Personal income rose 2.6%, the biggest one-month gain since December 2004, the Commerce Department said Thursday.
Americans decided to sock away that extra income more than spend it. While consumer spending ticked up only 0.2%, the personal savings rate rose dramatically. On average, people saved about 6.5% of their disposable income in December, up from 4.1% in November. That's the highest saving rate since May 2009.
The dramatic one-month gain was partly due to companies bringing dividend and bonus payments forward to avoid paying higher individual taxes in 2013, the Commerce Department said.
Lump-sum payments of Social Security benefits and a recovery from Superstorm Sandy also had a small impact.
Excluding those factors, the Commerce Department estimates that disposable income increased only 0.4% in December.
Economists expect the personal income, spending and savings figures to drop in January, as they come off this temporary surge and reflect the expiration of the payroll tax cut.

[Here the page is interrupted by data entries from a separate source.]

NaLiY2Se4 (C2/m)

The starting structure is that of LiYS2 (R-3m), with S replaced by Se and half of the Li replaced by Na in one ordered arrangement.

How was it computed?
GPAW relaxed the cell in PBEsol, with GPAW's PBE PAW data sets, plane waves to 500 eV, Gaussian smearing of 0.02 eV. That geometry also served for the hybrid HSE06@PBE (GPAW). A copy was also relaxed with the machine-learned potential MACE-MPA-0.

Computing times, on virtual CPUs of a shared server
Method | k-points | One run
PBEsol (GPAW) | 6×6×4 | 4.2 min on 2 CPUs
HSE06@PBE (GPAW) | 4×4×2 | 4.5 min on 2 CPUs
MACE-MPA-0 | n/a | under 1 s on 1 CPU
One run is the wall time to compute the 8-atom cell from scratch, at fixed geometry with those k-points, plus any analysis of its bands, orbitals and charges, which differs between methods.

Where are the atoms?
The crystal is monoclinic (C2/m). Its primitive cell in extended XYZ format, in Å:
8
Lattice="6.732 -2.0255 0.0571 6.732 2.0255 0.0571 -1.2596 0 6.9016" pbc="T T T"
Li -0.63 0 3.451
Na 6.732 0 0.057
Se 7.948 0 2.723
Se 4.256 0 4.292
Se 0.676 0 6.016
Se 11.529 0 1
Y 9.207 0 5.264
Y 2.997 0 1.752

Na has 6 Se at 2.93 to 2.94 Å; Li has 6 Se at 2.85 to 2.88 Å; Y has 6 Se at 2.83 to 2.85 Å.

What is known of its stability?
At 0 K, PBEsol finds no imaginary vibration at the zone centre.

What does the calculation predict?
Band gap (eV): PBEsol gives 1.61, HSE06@PBE gives 2.64
Formation energy (eV/atom): PBEsol gives −1.717, MACE-MPA-0 gives −1.713
Volume per atom (Å³): PBEsol gives 23.56, MACE-MPA-0 gives 24.85
Bulk modulus (GPa): PBEsol gives 43, MACE-MPA-0 gives 38
Harmonic-mean hole mass (m_e): PBEsol gives 0.42
Shear modulus (GPa): PBEsol gives 28, MACE-MPA-0 gives 23
Debye temperature from elasticity (K): PBEsol gives 281, MACE-MPA-0 gives 257

In PBEsol the gap is indirect; the valence edge is mainly Se p; the conduction edge is mainly Y d.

V2Ni7 (C2/m)

This crystal was derived from Ta2Ni7 (C2/m; itself a constructed crystal) by replacing Ta by V.

VASP relaxed the cell in r2SCAN, with PBE PAW potentials (V_sv, Ni), a 500 eV cutoff, Gaussian smearing of 0.1 eV. A copy was also relaxed with PBEsol (VASP) and the machine-learned potential SevenNet-l3i5.

Computing times, on virtual CPUs of a shared Intel Xeon server
Method | k-points | One run
r2SCAN (VASP) | 8×8×5 | 3.5 min on 6 CPUs
PBEsol (VASP) | 8×8×5 | 2.3 min on 2 CPUs
LAK (VASP) | 8×8×5 | 6.8 min on 6 CPUs
SevenNet-l3i5 | n/a | under 1 s on 1 CPU
One run is the wall time to compute the 9-atom cell from scratch, at fixed geometry with those k-points, plus any analysis of its bands, orbitals and charges, which differs between methods.

To within 0.02 Å, the relaxed crystal has the higher symmetry Fmmm. A machine-learned potential finds that this structure, once disturbed, distorts and gains at least 94 meV per atom. In a test of crystals so near a higher symmetry, about one in twenty had stopped over 1 meV per atom short of its minimum. The properties listed below are for a state with no moment on Ni. Optical values are for the mean permittivity over polarisations, from direct transitions, broadened by 0.1 eV or more, and lack excitons, local fields and phonons. They have a k-mesh of their own (12×12×8), which can leave them a few per cent off. Free electrons have Gaussian fillings of 0.2 eV here, and an assumed damping of 0.1 eV. In tests on known metals, the reflectance of orange or red light was typically 5 points off, but up to 30 in coloured ones such as copper and gold. In tests on known crystals, the index and extinction at 193 nm were typically 0.1 off, and at times 0.6.

Property | Method and value
Formation energy (eV/atom) | r2SCAN gives −0.065, PBEsol gives −0.106, SevenNet-l3i5 gives −0.131
Volume per atom (Å³) | r2SCAN gives 11.08, PBEsol gives 10.98, SevenNet-l3i5 gives 11.18
Reflectance at 589 nm (%) | r2SCAN gives 67.6, PBEsol gives 68.1
Refractive index at 589 nm | r2SCAN gives 3.30, PBEsol gives 3.33
Extinction coefficient at 193 nm | r2SCAN gives 1.88, PBEsol gives 1.98

It has no band gap in r2SCAN, and the states at the Fermi level are mainly Ni d and V d.

At 0 K, SevenNet-l3i5 finds it unstable, with imaginary vibration at the zone centre (down to 72i cm⁻¹).

The crystal is monoclinic (C2/m). Its primitive cell in extended XYZ format, in Å:
9
Lattice="2.1816 -4.0119 -0.1026 2.1816 4.0119 -0.1026 -1.9162 0 5.7888" pbc="T T T"
Ni 0 0 0
Ni 1.091 2.006 -0.051
Ni 1.091 -2.006 -0.051
Ni 0.096 1.213 2.036
Ni 2.351 -1.213 3.548
Ni 2.351 1.213 3.548
Ni 0.096 -1.213 2.036
V 0.197 0 4.22
V 2.25 0 1.364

"The extra strength will be offset by extra weakness in January," said Jim O'Sullivan, chief U.S. economist for High Frequency Economics, in a note to clients.
For middle class Americans, there was no escaping higher taxes in 2013. The expiring payroll tax cut means workers have to pay 2% more in taxes this year.
That drop in income in January has already weighed on consumer confidence. The Conference Board announced Tuesday that its Consumer Confidence Index recently fell to its lowest level in 14 months, largely reflecting a weak economic outlook and the payroll tax cut.
"Consumers are more pessimistic about the economic outlook and, in particular, their financial situation," said Lynn Franco, director of economic indicators at the Conference Board, in a statement. "The increase in the payroll tax has undoubtedly dampened consumers' spirits and it may take a while for confidence to rebound and consumers to recover from their initial paycheck shock."